28.4.06

Owls and Crow

The owl pellet we found recently yielded the remains of what were probably a rat. Andy's Mum (who's good at these things), showed us how to wash the pellet in warm water to loosen it and tease out the boney treasures. (For a more scientific account of pellets, go here).


So what I had (unrealistically) thought were large teeth were actually vertebrae. There were bits of straw in there too, and with a farm near the find site, it was probably a barn owl. Sadly, there has a been a dead owl at this farm for several weeks. (No one seems bothered about moving it, although today we saw that it has been slung in a corner now, and moved off the shelf where it had been resting...) A while back, before it got too grotty, I took some photos of it for reference. I was amazed at how light it was, and the softness its feathers.


What a terrifying monster this must be to its prey, gliding silently through the velvet night, meathook talons ready to stab through soft, warm little bodies. There is nothing gentle about the barn owl - except it's feathers. A superbly designed killing machine and beautiful with it.

The owl from the book I am working on is an old softy though. He probably eats lentil soup and oatcakes. Nothing lethal about his claws...



On a less salubrious note, while we were out for our morning walk, we came across a dead crow...




As Andy nudged it with his foot, the head squirmed. It was like that moment from 'Carrie' , when the hand suddenly appears from the grave. Morbidly fascinated, we glimpsed shiny fat black bodies wriggling about in a head cavity, causing the skin to writhe and squirm. They soon vanished iinto the refuge of the rotting skull, and all was still again. Despite poking it with a stick, turning it over and shaking it, no more insect life appeared. We are the Hopeless Naturalists, and we couldn't decide whether it was a spider or carrion beetles. It was a delicously gruesome moment though!


12 comments:

Gordon Fraser said...

Flippin'eck Gretel! I'm meant to be the morbid one round'ere!! Both birds are beautiful, but the owl is really stunning, would have been better if he was flittin around the place though.

lorna said...

wow- what a stunningly beautiful barn owl, and wrigglesome crow. Although I'm sad when I fin dead animals I'm also incredibly curious like you and love to have a good look to see how they work.

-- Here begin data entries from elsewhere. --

Computed values

isolated neutral Ti–Tc diatomic system, lowest electronic state found, unrestricted calculation by scalar-relativistic r²SCAN -> expectation value of the S² operator with the atoms 1.2 Å apart 0.75, expectation value of the S² operator with the atoms 1.3 Å apart 0.75, expectation value of the S² operator with the atoms 1.4 Å apart 0.75, expectation value of the S² operator with the atoms 1.5 Å apart 0.75, expectation value of the S² operator with the atoms 1.6 Å apart 0.75, expectation value of the S² operator with the atoms 1.8 Å apart 0.99
isolated neutral Ca–Re diatomic system, lowest electronic state found, unrestricted calculation by scalar-relativistic r²SCAN -> expectation value of the S² operator with the atoms 1.3 Å apart 0.75, expectation value of the S² operator with the atoms 1.4 Å apart 0.75, expectation value of the S² operator with the atoms 1.5 Å apart 0.76, expectation value of the S² operator with the atoms 1.6 Å apart 0.76, expectation value of the S² operator with the atoms 1.8 Å apart 3.83, expectation value of the S² operator with the atoms 2 Å apart 3.90
isolated neutral Cu–Cd diatomic system, lowest electronic state found, unrestricted calculation by scalar-relativistic r²SCAN -> expectation value of the S² operator with the atoms 2.2 Å apart 0.77, expectation value of the S² operator with the atoms 2.4 Å apart 0.77
isolated neutral I–Tl diatomic system, lowest electronic state found, unrestricted calculation by scalar-relativistic r²SCAN -> expectation value of the S² operator with the atoms 0.9 Å apart 0.01, expectation value of the S² operator with the atoms 1 Å apart 0.00, expectation value of the S² operator with the atoms 1.1 Å apart 0.00, expectation value of the S² operator with the atoms 1.2 Å apart 0.00, expectation value of the S² operator with the atoms 1.3 Å apart 0.00, expectation value of the S² operator with the atoms 1.4 Å apart 0.00
isolated neutral S–Ti diatomic system, lowest electronic state found, unrestricted calculation by scalar-relativistic r²SCAN -> expectation value of the S² operator with the atoms 1 Å apart 6.00, expectation value of the S² operator with the atoms 1.1 Å apart 2.18, expectation value of the S² operator with the atoms 1.2 Å apart 6.01, expectation value of the S² operator with the atoms 1.3 Å apart 2.02, expectation value of the S² operator with the atoms 1.4 Å apart 2.01, expectation value of the S² operator with the atoms 1.5 Å apart 2.01
isolated neutral B–Cu diatomic system, lowest electronic state found, unrestricted calculation by scalar-relativistic r²SCAN -> expectation value of the S² operator with the atoms 0.1 Å apart 2.01, expectation value of the S² operator with the atoms 0.125 Å apart 2.02, expectation value of the S² operator with the atoms 0.15 Å apart 2.02, expectation value of the S² operator with the atoms 0.2 Å apart 2.03, expectation value of the S² operator with the atoms 0.25 Å apart 2.03, expectation value of the S² operator with the atoms 0.3 Å apart 2.03
isolated neutral Be–Hf diatomic system, lowest electronic state found, unrestricted calculation by scalar-relativistic r²SCAN -> expectation value of the S² operator with the atoms 0.45 Å apart 0.00, expectation value of the S² operator with the atoms 0.5 Å apart 0.00, expectation value of the S² operator with the atoms 0.6 Å apart 0.00, expectation value of the S² operator with the atoms 0.7 Å apart 0.00, expectation value of the S² operator with the atoms 0.8 Å apart 0.00, expectation value of the S² operator with the atoms 0.9 Å apart 0.00

the gas-phase silylation WF6 + Si2Cl6 → W(SiCl3)F5 + SiCl3F by PBE0-D3(BJ)//ωB97X-D3(BJ) (remark: not checked against measurements) => ΔH‡ (298 K, singlet path, vs. separated reactants) 247.4 kJ mol⁻¹
CH3CH2CH* dissociation to CH3CH2C* + H* over the Ru/Si-terminated CsCl-type RuSi(110) slab by harmonic transition-state theory on optB88-vdW//rev-vdW-DF2 (remark: the same calculation in rev-vdW-DF2 missed its lab check on barriers) => log10 k_fwd (s⁻¹) at 200 °C 11.4, log10 k_fwd (s⁻¹) at 300 °C 11.7, log10 k_fwd (s⁻¹) at 400 °C 11.9, log10 of the reverse rate coefficient in s⁻¹ per surface site at 300 °C, for unit coverages of the reacting species 9.4
aqueous-phase water attack that cleaves the Si-O bond of a low-k carbon-doped oxide model (the Si(OSiH3)2(CH3)-OSiH3 cluster), 3 further explicit waters, in pure water, associative path by r2SCAN-D4/SMD//B3LYP-D4 (remark: this method missed its lab check; the change with temperature is unreliable) => lg(k/s⁻¹) per bond from Eyring theory in pure H2O at 80 °C -3.4, lg(k/s⁻¹) per bond from Eyring theory in pure H2O at 160 °C -2.3
the gas-phase dissociative electron attachment e⁻ + ZnMe(OtBu) → Zn(OtBu) + CH3⁻ by r2SCAN-D4//ωB97X-D3(BJ) (remark: not checked against measurements) => minimum energy thermochemically required for the reaction at 0 K 3.13 eV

Hope you have a nice restful bank holiday,

Lorna
x

PG said...

Sadly the only time we get a chance to really see this kind of 'exciting' nature is when it's dead - I think barn owls must have had a good year round here though, happily there are some flitting about, especially at crack of dawn (Andy sees them on way to work, I am in bed zzing1)

lettuce said...

thanks for the return visit.
Who'd have thought a dead owl would be still so beautiful?

CAS said...

Yes, sorry to hear about your owl - but I've seen lots of them flitting round rural Oxfordshire, too. It's their plumage, and the patterns on them, which I find particularly fascinating.

CAS xxx

Donna said...

Poor owl :-( He's a fine looking fellow though.

Your blog is looking good, you've had a nip and tuck too I see :-)

PG said...

Ha, yes, just a little one...still getting my head round html...

Gail said...

Thanks for sharing those pics pg, the owl is stunning, it always amazes me how little owl there actually is under all that plumage ... Sad to see these things dead, but I guess that's nature for you ... ;)
I've seen lots of dead badgers on the roads recently, it's that time of year ... ;)

Joanna said...

What a handsome owl. I love owl pellets so fasinating. I found some in a church yard outside bristol a few years ago, while while gathering some work for an illustration project. I took them to the boy I was working for a nanny for. we had such fun and mounted them all on card. He took it in for his cubs and got an extra badge.

Your owl looks really friendly and what an interesting crow. I thought of you at the weekend when I wanted to bring a whole sheeps skull home. I did not have a bag to put it in which was sad.

PG said...

Ah, what a pity...I would have been tempted to carry the thing home in my arms, scaring the locals...I used to have a rams skull on my doorstep but it got pinched....:(

I think I shall start taking bags out with my when I walk. Just in case.

Joanna said...

Bags are a good thing, I had a rucksack but K would not want it in there with his climbing stuff. I could not really manage it and scamble over rocks so I hid it but we went back a different way.

My mum new this taxidermis(?) who said if she found dead things she would like them, but it might be better to leave them to the creepy crawlies.

PG said...

Joanna, you are a collector after my own heart! I'm glad I'm not the only one who likes to drag dead things home, after minor altercations with walking companion...("WHY can't you put it in your pocket?!")

But you're right, they are the towns and cities of insectdom, and probably best left to dissolve quietly.